# WORK INSTRUCTION
Read through the records. Copy each line that has the word "comes".

# INFORMATION GIVEN

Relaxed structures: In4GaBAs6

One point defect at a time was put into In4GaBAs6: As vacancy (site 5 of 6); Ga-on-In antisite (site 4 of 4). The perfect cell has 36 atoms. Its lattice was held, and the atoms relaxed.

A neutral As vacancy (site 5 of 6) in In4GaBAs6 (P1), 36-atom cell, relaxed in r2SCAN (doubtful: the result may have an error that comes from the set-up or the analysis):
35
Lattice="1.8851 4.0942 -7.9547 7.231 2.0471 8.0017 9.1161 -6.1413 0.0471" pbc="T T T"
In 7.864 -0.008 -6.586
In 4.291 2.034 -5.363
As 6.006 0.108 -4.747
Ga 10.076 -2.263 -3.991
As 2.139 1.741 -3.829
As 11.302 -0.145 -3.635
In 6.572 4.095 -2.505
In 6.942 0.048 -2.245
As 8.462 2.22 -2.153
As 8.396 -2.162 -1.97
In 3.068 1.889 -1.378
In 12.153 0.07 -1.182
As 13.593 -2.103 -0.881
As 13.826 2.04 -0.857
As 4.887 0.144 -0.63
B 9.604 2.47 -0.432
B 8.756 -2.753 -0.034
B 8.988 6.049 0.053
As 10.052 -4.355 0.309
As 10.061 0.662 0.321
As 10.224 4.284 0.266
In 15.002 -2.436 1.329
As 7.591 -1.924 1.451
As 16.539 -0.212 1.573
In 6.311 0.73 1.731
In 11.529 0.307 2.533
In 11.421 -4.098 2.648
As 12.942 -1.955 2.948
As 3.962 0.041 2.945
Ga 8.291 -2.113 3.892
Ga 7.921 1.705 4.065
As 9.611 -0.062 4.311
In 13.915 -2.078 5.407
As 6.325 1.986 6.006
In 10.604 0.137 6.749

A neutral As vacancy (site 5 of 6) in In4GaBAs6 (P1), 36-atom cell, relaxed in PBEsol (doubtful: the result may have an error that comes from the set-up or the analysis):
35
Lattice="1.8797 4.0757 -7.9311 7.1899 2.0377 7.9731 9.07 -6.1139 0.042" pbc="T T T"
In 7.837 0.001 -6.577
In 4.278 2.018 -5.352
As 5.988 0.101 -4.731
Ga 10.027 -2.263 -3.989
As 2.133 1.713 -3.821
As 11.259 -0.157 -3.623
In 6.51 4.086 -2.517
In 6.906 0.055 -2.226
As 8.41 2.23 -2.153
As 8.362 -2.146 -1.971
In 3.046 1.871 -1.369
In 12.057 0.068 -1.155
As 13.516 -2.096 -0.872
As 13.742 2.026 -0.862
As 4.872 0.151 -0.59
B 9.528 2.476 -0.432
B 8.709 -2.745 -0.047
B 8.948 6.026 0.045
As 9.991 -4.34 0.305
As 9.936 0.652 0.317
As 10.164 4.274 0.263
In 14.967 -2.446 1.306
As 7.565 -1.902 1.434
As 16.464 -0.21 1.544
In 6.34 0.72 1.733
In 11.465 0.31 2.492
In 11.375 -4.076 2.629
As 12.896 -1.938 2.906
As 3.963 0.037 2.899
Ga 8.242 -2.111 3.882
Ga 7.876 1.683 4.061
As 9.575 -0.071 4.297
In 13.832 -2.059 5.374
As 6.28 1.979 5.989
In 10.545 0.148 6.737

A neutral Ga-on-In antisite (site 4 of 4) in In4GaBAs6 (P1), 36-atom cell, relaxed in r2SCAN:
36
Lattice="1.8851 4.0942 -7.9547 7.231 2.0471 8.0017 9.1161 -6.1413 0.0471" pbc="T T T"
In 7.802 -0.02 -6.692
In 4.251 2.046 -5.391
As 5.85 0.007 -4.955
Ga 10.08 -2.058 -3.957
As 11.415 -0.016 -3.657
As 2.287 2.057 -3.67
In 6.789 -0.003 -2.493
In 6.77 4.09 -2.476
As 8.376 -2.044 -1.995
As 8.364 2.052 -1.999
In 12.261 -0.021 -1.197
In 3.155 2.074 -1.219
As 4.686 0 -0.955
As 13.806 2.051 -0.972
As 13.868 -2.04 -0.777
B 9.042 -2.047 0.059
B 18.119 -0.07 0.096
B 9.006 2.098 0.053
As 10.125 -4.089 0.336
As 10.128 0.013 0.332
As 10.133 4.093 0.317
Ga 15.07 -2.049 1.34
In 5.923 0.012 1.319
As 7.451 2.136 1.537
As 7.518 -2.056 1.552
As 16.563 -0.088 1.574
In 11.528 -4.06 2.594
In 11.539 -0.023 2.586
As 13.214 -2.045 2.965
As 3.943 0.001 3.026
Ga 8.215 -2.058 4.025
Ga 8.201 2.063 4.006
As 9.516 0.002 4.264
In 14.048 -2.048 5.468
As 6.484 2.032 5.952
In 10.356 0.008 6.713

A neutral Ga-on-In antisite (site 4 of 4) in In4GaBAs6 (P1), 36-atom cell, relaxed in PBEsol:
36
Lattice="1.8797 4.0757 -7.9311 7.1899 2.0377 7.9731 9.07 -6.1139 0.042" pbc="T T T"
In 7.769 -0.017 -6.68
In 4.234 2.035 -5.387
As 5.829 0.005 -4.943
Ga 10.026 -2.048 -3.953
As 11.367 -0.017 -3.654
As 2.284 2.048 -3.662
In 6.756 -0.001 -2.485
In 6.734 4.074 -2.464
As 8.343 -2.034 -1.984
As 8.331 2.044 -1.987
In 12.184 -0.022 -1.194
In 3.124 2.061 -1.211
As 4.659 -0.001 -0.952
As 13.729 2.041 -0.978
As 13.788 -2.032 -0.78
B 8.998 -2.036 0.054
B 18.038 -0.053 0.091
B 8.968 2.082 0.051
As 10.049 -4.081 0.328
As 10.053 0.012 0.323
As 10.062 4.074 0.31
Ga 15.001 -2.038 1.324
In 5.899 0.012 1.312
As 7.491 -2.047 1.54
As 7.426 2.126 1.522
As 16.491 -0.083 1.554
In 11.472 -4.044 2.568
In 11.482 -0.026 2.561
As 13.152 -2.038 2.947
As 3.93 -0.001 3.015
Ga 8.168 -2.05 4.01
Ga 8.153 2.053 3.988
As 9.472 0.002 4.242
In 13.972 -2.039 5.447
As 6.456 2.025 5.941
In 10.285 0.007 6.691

# REPLY
A neutral As vacancy (site 5 of 6) in In4GaBAs6 (P1), 36-atom cell, relaxed in r2SCAN (doubtful: the result may have an error that comes from the set-up or the analysis):
A neutral As vacancy (site 5 of 6) in In4GaBAs6 (P1), 36-atom cell, relaxed in PBEsol (doubtful: the result may have an error that comes from the set-up or the analysis):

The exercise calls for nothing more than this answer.